• _Assignment_
Which options on the test car does the Porsche 718 Cayman GTS review give a price for, and what is the price of each?

++++ Selected passage

David Haueter test drives the Porsche 718 Cayman GTS…

Photo: David Haueter

Porsche currently offers three different 718 Cayman models in their lineup, from the 300hp base model to the 365hp GTS, with the 350hp Cayman S slotted neatly in between the two.

As the top-of-the-line Cayman, the Cayman GTS delivers performance that is on par with the more expensive 911 Carrera model and can effortlessly change roles between everyday road car and track day use.

Porsche uses the GTS moniker to identify models that are more sporting both mechanically and visually than lower-level models.

In the case of the Cayman GTS, it has 15hp more than the Cayman S, thanks to a revised intake manifold and a larger turbo compressor that allows for more turbo boost. It also comes standard with the Sport exhaust, Porsche Active Suspension Management (PASM) and a limited slip differential.

Photo: David Haueter

Visually, the GTS is distinguished by black accents, larger air intakes and 20” Carrera S wheels on the outside and alcantara trim and Sport Plus seats on the inside. A 6-speed manual is still offered, which is becoming harder to find, with the PDK dual-clutch transmission optional.

All of the Cayman models are attractive, but the GTS is especially so as the larger wheels and black accents give it more street presence, especially when combined with the Racing Yellow paint on our test car. I love the size of the Cayman.

It’s big enough to feel substantial and be comfortable enough to take on a long highway drive, but it’s small enough to feel like you’re a part of the car when you’re in the seat. It is a bit tight in the legroom area for me at 6’5” but it’s not uncomfortable.

Photo: David Haueter

Options on our test car included the PDK transmission ($3,730) the optional Ceramic Composite Brakes ($7,410) and the PASM Sport Suspension ($290), which lowers the ride height by 20mm and has stiffer springs and roll bars than the standard PASM calibration.

Curb weight on the Cayman GTS comes in at 3,098 pounds with the PDK transmission, which is only 99 lbs. less than the 911 Carrera. 0-60 goes by in 4.1 seconds with PDK and 4.4 seconds with the manual transmission, which is on par with the 911 but also nearly identical to the less expensive Cayman S.

The Cayman GTS may not be a lot faster than the Cayman S, but it’s still a good deal when you consider the standard equipment on the GTS model versus the S.

It also feels more special to drive, with the aggressive appearance and the more upscale interior, along with the more sporting nature that comes with the Sport exhaust and the PASM suspension.

Photo: David Haueter

With 365hp on tap, the Cayman GTS is very fast, but more importantly, the 309 lb-ft of torque comes in at 1,900rpm, which makes the Cayman GTS pull hard off the line and out of corners. The Sport exhaust may be a bit too loud for some as a daily driver, but it certainly raises the sport quotient.

One wish is that the car sounded better at idle and low revs. Even with the Sport exhaust it’s a bit uninspiring until you get the revs up.

The overall balance of the Cayman GTS (all Cayman’s really) is superb with the mid-engine layout, and Porsche has done a fantastic job with the PASM suspension.

The ride is always sportscar-firm, after all this is a Cayman and not a Panamera, but the softest setting allows for a compliant enough ride to use as a daily driver, while raising it a level or two improves handling noticeably on a twisty road.

++++++++
++++ Dataset extract

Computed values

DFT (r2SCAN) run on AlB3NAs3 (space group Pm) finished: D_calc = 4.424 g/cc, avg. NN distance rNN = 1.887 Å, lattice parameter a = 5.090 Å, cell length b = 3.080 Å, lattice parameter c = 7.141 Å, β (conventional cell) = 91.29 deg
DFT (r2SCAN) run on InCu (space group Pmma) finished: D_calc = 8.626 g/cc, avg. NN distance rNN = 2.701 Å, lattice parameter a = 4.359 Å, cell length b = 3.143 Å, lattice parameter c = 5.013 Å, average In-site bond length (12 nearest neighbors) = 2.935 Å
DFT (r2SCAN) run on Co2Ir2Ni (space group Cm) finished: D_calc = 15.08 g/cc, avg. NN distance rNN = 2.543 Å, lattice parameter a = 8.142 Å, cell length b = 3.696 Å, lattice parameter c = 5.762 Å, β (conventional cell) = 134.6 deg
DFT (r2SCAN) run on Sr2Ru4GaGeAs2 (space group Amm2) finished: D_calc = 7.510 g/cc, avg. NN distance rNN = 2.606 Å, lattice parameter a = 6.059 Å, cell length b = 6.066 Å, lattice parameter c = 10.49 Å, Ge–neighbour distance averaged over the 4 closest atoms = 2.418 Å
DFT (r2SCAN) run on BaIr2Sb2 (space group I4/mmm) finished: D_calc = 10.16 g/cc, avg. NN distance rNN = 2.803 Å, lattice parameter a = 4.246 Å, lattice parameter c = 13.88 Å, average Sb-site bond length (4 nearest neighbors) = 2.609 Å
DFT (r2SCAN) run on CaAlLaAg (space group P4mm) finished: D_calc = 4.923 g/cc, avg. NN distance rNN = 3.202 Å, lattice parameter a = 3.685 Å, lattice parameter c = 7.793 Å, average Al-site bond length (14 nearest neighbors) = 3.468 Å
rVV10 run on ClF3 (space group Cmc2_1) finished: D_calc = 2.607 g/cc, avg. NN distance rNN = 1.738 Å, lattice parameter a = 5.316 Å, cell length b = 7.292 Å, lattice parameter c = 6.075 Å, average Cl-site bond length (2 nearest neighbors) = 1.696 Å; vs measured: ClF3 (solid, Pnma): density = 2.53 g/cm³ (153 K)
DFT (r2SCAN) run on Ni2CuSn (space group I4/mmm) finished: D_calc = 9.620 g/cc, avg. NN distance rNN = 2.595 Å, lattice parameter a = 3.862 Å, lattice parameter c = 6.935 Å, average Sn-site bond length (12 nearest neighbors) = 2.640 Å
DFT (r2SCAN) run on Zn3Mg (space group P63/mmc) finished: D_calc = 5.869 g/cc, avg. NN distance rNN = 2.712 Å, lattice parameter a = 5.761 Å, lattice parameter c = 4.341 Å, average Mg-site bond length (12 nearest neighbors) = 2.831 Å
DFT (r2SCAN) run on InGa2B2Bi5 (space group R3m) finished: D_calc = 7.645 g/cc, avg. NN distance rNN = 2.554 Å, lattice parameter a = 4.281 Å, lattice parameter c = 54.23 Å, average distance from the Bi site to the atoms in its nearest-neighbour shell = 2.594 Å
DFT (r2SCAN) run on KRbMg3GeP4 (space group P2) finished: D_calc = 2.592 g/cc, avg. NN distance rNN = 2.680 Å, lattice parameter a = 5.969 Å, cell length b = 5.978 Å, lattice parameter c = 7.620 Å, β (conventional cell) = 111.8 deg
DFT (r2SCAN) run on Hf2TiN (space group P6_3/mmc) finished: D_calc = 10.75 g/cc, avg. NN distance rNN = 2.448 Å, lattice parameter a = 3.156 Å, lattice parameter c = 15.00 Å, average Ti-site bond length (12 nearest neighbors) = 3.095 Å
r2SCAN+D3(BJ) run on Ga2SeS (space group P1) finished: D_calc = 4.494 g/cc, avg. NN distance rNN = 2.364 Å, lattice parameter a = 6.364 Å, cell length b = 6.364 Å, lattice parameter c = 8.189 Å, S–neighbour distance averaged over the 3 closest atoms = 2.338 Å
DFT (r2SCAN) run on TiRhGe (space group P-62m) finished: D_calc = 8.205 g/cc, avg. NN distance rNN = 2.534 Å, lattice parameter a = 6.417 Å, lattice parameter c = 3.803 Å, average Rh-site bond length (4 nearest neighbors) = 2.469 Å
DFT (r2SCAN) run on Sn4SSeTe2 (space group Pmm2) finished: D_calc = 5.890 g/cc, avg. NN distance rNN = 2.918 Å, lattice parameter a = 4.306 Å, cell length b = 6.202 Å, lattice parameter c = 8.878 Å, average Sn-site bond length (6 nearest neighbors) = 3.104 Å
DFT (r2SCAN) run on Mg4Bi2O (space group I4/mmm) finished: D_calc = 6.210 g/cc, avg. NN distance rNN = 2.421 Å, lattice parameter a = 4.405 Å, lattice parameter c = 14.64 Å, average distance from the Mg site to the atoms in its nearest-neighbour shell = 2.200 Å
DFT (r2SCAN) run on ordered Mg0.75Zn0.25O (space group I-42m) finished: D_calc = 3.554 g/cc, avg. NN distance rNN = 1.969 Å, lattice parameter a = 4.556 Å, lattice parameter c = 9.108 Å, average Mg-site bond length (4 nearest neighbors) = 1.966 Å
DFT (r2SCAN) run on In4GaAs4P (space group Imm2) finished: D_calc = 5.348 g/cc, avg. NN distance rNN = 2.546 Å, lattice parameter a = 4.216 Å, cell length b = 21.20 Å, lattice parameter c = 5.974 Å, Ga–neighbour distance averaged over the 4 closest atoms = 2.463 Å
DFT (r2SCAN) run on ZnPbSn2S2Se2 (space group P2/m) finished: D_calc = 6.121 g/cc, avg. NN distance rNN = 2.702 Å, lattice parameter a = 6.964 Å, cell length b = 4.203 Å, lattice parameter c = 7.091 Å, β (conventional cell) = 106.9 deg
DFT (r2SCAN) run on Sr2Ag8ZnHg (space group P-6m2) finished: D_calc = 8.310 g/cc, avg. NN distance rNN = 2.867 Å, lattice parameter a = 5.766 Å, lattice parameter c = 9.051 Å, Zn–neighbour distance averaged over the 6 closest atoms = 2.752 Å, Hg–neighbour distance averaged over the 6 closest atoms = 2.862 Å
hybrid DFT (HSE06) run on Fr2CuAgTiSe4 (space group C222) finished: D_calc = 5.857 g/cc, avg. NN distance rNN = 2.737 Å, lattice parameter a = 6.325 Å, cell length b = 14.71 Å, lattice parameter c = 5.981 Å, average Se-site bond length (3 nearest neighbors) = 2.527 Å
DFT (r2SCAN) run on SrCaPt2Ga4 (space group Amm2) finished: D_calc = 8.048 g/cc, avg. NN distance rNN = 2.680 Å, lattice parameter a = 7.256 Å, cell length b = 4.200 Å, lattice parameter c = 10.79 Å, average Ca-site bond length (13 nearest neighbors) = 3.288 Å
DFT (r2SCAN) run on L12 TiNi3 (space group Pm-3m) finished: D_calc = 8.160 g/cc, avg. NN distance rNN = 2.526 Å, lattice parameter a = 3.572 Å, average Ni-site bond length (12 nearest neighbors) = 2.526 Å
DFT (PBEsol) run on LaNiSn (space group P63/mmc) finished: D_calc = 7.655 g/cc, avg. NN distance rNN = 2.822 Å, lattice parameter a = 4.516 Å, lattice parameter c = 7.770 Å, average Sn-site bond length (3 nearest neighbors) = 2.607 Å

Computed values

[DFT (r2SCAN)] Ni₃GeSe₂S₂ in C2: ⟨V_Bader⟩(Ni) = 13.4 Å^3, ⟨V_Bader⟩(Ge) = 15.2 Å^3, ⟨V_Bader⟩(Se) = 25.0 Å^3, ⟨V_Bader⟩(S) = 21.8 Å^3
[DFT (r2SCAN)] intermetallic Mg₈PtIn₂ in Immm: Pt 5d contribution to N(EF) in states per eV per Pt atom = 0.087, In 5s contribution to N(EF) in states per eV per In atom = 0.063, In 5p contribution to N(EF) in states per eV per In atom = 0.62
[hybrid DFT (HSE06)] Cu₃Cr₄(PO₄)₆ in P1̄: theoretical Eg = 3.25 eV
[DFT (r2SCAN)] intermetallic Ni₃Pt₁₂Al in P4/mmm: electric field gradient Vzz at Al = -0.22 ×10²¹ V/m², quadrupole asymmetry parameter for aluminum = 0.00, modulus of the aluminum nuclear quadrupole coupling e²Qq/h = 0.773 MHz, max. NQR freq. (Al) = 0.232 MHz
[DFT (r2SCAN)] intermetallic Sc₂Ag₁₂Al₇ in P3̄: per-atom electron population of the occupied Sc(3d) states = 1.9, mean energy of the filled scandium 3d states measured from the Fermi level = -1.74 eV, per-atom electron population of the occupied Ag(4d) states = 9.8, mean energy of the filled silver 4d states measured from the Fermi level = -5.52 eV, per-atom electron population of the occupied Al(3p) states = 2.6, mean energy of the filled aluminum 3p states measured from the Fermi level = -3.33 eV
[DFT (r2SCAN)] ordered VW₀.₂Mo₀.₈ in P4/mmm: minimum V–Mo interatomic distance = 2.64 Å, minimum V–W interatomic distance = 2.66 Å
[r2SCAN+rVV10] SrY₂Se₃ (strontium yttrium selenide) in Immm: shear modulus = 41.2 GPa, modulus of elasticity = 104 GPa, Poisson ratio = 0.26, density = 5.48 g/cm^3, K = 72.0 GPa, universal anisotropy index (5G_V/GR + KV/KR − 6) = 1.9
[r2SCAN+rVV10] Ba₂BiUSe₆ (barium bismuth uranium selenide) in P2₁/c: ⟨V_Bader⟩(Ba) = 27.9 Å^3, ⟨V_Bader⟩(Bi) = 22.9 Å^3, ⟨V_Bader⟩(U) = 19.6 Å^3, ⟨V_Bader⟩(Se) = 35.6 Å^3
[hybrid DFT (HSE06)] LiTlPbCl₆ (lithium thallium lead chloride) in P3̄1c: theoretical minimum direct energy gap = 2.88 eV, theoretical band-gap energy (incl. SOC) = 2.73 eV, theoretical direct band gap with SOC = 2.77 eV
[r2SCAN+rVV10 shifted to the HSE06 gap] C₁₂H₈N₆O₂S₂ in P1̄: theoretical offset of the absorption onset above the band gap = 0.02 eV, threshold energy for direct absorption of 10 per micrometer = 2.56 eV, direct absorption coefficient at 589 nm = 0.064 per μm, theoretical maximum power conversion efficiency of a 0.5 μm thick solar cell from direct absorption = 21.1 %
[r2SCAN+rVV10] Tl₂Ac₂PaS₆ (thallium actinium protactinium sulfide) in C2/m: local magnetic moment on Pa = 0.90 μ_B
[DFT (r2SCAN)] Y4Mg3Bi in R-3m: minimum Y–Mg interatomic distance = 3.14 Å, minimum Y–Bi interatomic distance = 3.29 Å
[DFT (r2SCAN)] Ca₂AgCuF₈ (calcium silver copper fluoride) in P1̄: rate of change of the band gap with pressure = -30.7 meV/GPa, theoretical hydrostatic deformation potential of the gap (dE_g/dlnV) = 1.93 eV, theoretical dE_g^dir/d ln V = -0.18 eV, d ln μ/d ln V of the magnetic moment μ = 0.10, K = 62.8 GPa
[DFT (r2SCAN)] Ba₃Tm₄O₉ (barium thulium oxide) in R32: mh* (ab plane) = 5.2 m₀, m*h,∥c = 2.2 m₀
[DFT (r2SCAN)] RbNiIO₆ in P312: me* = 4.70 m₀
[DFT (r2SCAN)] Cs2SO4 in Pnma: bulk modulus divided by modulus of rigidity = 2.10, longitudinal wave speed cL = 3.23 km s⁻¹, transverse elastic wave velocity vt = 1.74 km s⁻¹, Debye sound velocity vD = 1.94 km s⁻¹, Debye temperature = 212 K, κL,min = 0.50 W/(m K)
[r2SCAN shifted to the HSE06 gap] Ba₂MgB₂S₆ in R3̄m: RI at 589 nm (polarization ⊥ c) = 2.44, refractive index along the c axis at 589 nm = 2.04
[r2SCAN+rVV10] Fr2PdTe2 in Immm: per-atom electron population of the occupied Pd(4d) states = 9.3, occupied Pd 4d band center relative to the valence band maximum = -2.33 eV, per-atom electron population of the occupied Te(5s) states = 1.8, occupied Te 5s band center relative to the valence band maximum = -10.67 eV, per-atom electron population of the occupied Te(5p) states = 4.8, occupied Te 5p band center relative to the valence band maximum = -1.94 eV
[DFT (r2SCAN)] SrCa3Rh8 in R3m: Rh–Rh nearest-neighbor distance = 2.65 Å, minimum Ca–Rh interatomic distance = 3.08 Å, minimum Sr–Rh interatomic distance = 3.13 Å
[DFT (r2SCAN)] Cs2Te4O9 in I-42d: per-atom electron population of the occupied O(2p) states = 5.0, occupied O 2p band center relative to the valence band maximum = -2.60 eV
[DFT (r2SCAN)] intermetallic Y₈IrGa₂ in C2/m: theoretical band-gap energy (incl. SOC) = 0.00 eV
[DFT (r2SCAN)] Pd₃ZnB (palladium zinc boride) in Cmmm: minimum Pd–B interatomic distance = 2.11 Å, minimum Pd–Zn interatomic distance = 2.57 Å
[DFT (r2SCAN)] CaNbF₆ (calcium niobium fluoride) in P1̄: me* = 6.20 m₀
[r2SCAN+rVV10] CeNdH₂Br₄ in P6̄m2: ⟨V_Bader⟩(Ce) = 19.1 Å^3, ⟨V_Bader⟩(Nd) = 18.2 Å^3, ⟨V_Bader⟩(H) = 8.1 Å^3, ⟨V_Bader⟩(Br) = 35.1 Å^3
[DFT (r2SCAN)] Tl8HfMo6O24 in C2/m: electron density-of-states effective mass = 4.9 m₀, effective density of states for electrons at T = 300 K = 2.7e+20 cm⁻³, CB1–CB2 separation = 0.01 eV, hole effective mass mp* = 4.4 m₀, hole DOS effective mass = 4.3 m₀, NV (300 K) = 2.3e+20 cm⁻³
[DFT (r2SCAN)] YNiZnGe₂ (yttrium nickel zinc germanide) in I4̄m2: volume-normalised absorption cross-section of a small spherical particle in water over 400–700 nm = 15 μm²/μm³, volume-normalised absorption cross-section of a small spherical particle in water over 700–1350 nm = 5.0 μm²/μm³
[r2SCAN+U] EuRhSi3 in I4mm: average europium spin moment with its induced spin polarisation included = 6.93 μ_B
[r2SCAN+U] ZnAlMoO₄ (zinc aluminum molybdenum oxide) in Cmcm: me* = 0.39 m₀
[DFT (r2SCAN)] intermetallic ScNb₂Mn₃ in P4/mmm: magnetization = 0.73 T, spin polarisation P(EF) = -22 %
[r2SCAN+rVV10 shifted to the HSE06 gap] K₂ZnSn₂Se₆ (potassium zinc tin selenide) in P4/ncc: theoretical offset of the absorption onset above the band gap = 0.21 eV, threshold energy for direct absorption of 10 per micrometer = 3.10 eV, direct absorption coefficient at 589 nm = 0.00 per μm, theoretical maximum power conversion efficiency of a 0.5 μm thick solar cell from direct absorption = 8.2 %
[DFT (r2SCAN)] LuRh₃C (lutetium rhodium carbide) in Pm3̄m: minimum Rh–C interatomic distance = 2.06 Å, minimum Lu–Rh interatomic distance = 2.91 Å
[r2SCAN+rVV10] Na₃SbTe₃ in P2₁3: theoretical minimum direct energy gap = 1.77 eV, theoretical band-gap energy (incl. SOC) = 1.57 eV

++++++++

• _Completed task_
- PDK transmission: $3,730
- Ceramic Composite Brakes: $7,410
- PASM Sport Suspension: $290